A Nigerian group, Advocacy Network on Religious and Cultural Coexistence (ANORACC) has condemned the action of the Joint Admissions and Matriculation Board (JAMB) for publicly displaying the personal data of Nmesoma Ejikeme, a minor, and subjecting her to public ridicule, stating that such was in violation of Nigerian laws.
JAMB, a Nigerian entrance examination board for tertiary-level institutions in a statement on Sunday accused Miss Mmesoma of fabricating her UTME result, saying she manually catapulted her scores from 249 to 362 in order to seek favour from the Nigerian public.
Miss Mmesoma was celebrated last week in Nigeria for securing the highest scores in the 2023 JAMB examination.

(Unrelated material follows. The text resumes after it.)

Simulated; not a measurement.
{"formula": "TeF6", "space_group": "Pnma", "property": "electric field gradients and quadrupole couplings", "method": {"name": "r²SCAN+rVV10", "program": "dft", "known_error": "In our tests on 74 crystals, 83 quadrupole couplings of various elements lay typically 10% from the measured ones, and within 25% four times in five, though small ones can be far off."}, "notes": ["The gradients are for atoms at rest. Vzz is the tensor's principal value of largest size. A site's number counts its element's sites in the structure's order.", "Spin–orbit coupling is left out, which can move the gradients at and beside Te. In our tests it moved some heavy elements' by next to nothing, and Bi's in Bi₂Se₃ by over half.", "The remaining notes are on the crystal's structure and ground state.", "In a crystal of molecules, the gap in r²SCAN+rVV10 was typically 35 to 45% narrower than by G₀W₀ in our tests."], "structure": {"cell": {"a": 9.297, "b": 8.451, "c": 4.897}, "sites": [["Te", "4c", 0.1268, 0.25, 0.0902], ["F", "4c", 0.0084, 0.25, 0.7902], ["F", "4c", 0.2445, 0.25, 0.3916], ["F", "8d", 0.0152, 0.0964, 0.2495], ["F", "8d", 0.2391, 0.0967, 0.9324]], "relaxed_in": "r²SCAN+rVV10", "starting_structure": "a calculated one from the Materials Project"}, "values": {"sites": {"Te": {"Vzz_1e21_V_per_m2": 0.35, "asymmetry": 0.11}, "F1": {"Vzz_1e21_V_per_m2": 20.4, "asymmetry": 0.01, "Vzz_axis": "towards a neighbouring Te"}, "F2": {"Vzz_1e21_V_per_m2": 20.2, "asymmetry": 0.02, "Vzz_axis": "towards a neighbouring Te"}, "F3": {"Vzz_1e21_V_per_m2": 20.3, "asymmetry": 0.01, "Vzz_axis": "towards a neighbouring Te"}, "F4": {"Vzz_1e21_V_per_m2": 20.4, "asymmetry": 0.01, "Vzz_axis": "towards a neighbouring Te"}}}, "ground_state": {"method": "r²SCAN+rVV10", "program": "dft", "energy_above_hull_meV_per_atom": 0, "magnetic_order": "none"}, "notes_on_the_results": {"notes": ["By Löwdin's projections, F1's p orbital along the axis of Vzz holds 1.66 electrons, and the two across it 1.94 each on average; F3's p orbital along the axis of Vzz holds 1.66 electrons, and the two across it 1.94 each on average; F4's p orbital along the axis of Vzz holds 1.66 electrons, and the two across it 1.94 each on average. These counts move charge from anions to cations, so they compare only between sites with like neighbours, and to about 0.03 electron. In our tests such counts followed large changes of a gradient, but not always those of about 10%."]}, "run_times": {"this_property": ["r²SCAN+rVV10 single point with electric field gradients (28 atoms, 108 k-points): 15 s on 16 vCPUs (Intel Xeon).", "r²SCAN+rVV10 single point (28 atoms, 108 k-points): 21 s on 16 vCPUs (Intel Xeon).", "Together these used 9.6 vCPU-minutes."]}}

In a statement on Monday, the Director of ANORACC, Odimegwu Onwumere, said, “sharing a minor’s personal details on the newspapers and social media as JAMB had done, is against universal data protection act.”

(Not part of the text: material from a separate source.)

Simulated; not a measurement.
{"formula": "Rb2LiBaCl5", "space_group": "Cmc2_1", "property": "band gap", "method": {"name": "HSE06, without phonons or spin–orbit coupling, but for the values that name the coupling", "program": "dft"}, "caution": "The crystal's structure or ground state is in some doubt; see the notes after the results.", "structure": {"cell": {"a": 4.688, "b": 17.802, "c": 11.86}, "sites": [["Rb", "4a", 0, 0.1771, 0], ["Rb", "4a", 0, 0.1695, 0.3053], ["Li", "4a", 0, 0.5058, 0.3794], ["Ba", "4a", 0, 0.0832, 0.6565], ["Cl", "4a", 0.5, -0.0419, 0.68], ["Cl", "4a", 0, 0.3669, 0.9875], ["Cl", "4a", 0, 0.362, 0.321], ["Cl", "4a", 0, 0.2548, 0.6545], ["Cl", "4a", 0.5, 0.5043, 0.9155]], "relaxed_in": "r²SCAN+rVV10", "starting_structure": "a calculated one from the Alexandria database"}, "values": {"band_gap_eV": 6.41, "gap_type": "direct", "valence_top_at": "Γ", "conduction_bottom_at": "Γ", "least_direct_gap_eV": 6.41, "band_gap_with_spin_orbit_eV": 6.39}, "ground_state": {"method": "r²SCAN+rVV10", "program": "dft", "energy_above_hull_meV_per_atom": 13, "band_gap_eV": 5.69, "magnetic_order": "none"}, "notes_on_the_results": {"notes": ["The gap with spin–orbit coupling is HSE06's, less the 0.02 eV that the coupling takes from the gap in r²SCAN on this structure.", "The remaining notes are on the crystal's structure and ground state.", "The crystal's relaxation moved far from the starting structure."], "on_the_method": {"known_error": "In our tests on 19 halides to which it gave over 6 eV, HSE06 was 2 eV narrower than the measured gap on average."}}, "run_times": {"this_property": ["HSE06 single point with band energies (18 atoms, 12 k-points, bands at 4 k-points): 46 s on 16 vCPUs (Intel Xeon).", "r²SCAN single point, 2 runs (18 atoms): 14 s (24 k-points) and 33 s (96 k-points) on 4 vCPUs (Intel Xeon).", "r²SCAN single point with band energies (18 atoms, 24 k-points, bands at 48 k-points): 19 s on 16 vCPUs (Intel Xeon).", "r²SCAN single point with band energies (18 atoms, 24 k-points, bands at 8 k-points): 18 s on 4 vCPUs (Intel Xeon).", "r²SCAN+SOC single point with band energies (18 atoms, 24 k-points, with a search for the band edges over many further k-points): 2.9 min on 16 vCPUs (Intel Xeon).", "Together these used 68 vCPU-minutes.", "Of these, the runs added for a study of the band edges with spin–orbit coupling (methods run: r²SCAN, r²SCAN+SOC) used 56 vCPU-minutes.", "A calculation may also rest on runs that weren't added for it."]}}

The report by the ANORACC stated that before making the fraudulent accusation public against Ejikeme, “did JAMB invite the girl and perhaps, in the cause of query, it was discovered that she was untruthful with her 362 marks in lieu of 249 that JAMB has publicized that she scored?”
The group maintained that there had been cases of results, where what was printed out from the computer, was not what was on the schools’ records.
According to Onwumere, “This could be the fate of Ejikeme and shouldn’t make her fake. JAMB refused to tell the general public how the girl supposedly inflated her result.
“Rather, the university examination body went berserk to despoil the image of the little girl whom the populace are yet to hear from but has joined JAMB in its jungle conclusion.
“Before telling the public that the girl inflated her result, I had thought that the Nigerian constitution says the accused remains innocent till proven otherwise and besides, this is a minor whose parent(s) or lawyer were supposed to be in the news and not the girl.”
Onwumere asked, “So, which court’s order did JAMB operate with before its verdict that the lass who’s a minor was fraudulent with 362 position?”
The report added that JAMB has many questions to answer. According to it, “What method did the girl forge the result with? What court ordered its position in labeling the girl a fraud?
“Did the girl print out her result from JAMB portal in computer or she noted of her result through JAMB office? These answers will help the reading public to take a stand.”
The report bemoaned that it is on record in the Nigerian laws that a Minor is an individual under the age of full legal capacity. “Section 29 (4) (a) of the 1999 Constitution, defines full age as the age of eighteen years and above.  In other words, anyone from seventeen and below, will be regarded as a minor,” the group pointed out.
Quoting the law, the ANORACC said, “The Child Rights Act itself is 230 pages long and contains 278 different sections. Part I- mandates that when a child is concerned, their best interest is to take precedent. It goes on to state that the parent or legal guardian is obligated to fulfill the duty to give the child basic protection.”
The group therefore called on the National Human Rights Commission of Nigeria established by Decree No. 22 of 1995 to remember it’s “mandated to promote, protect, investigate and monitor human rights violation as well as receive and treat complaints from citizens including children about violations of their rights.”
Adding, ANORACC said, “A child’s mother, whether married or unmarried, has automatic legal guardianship of the child. The child’s father also has guardianship if he is married to the child’s mother, either before or after the birth of the child.”
The group queried the locus standi that JAMB had to share data of a minor in the public without a recourse to the parent(s) or lawyer’s approval.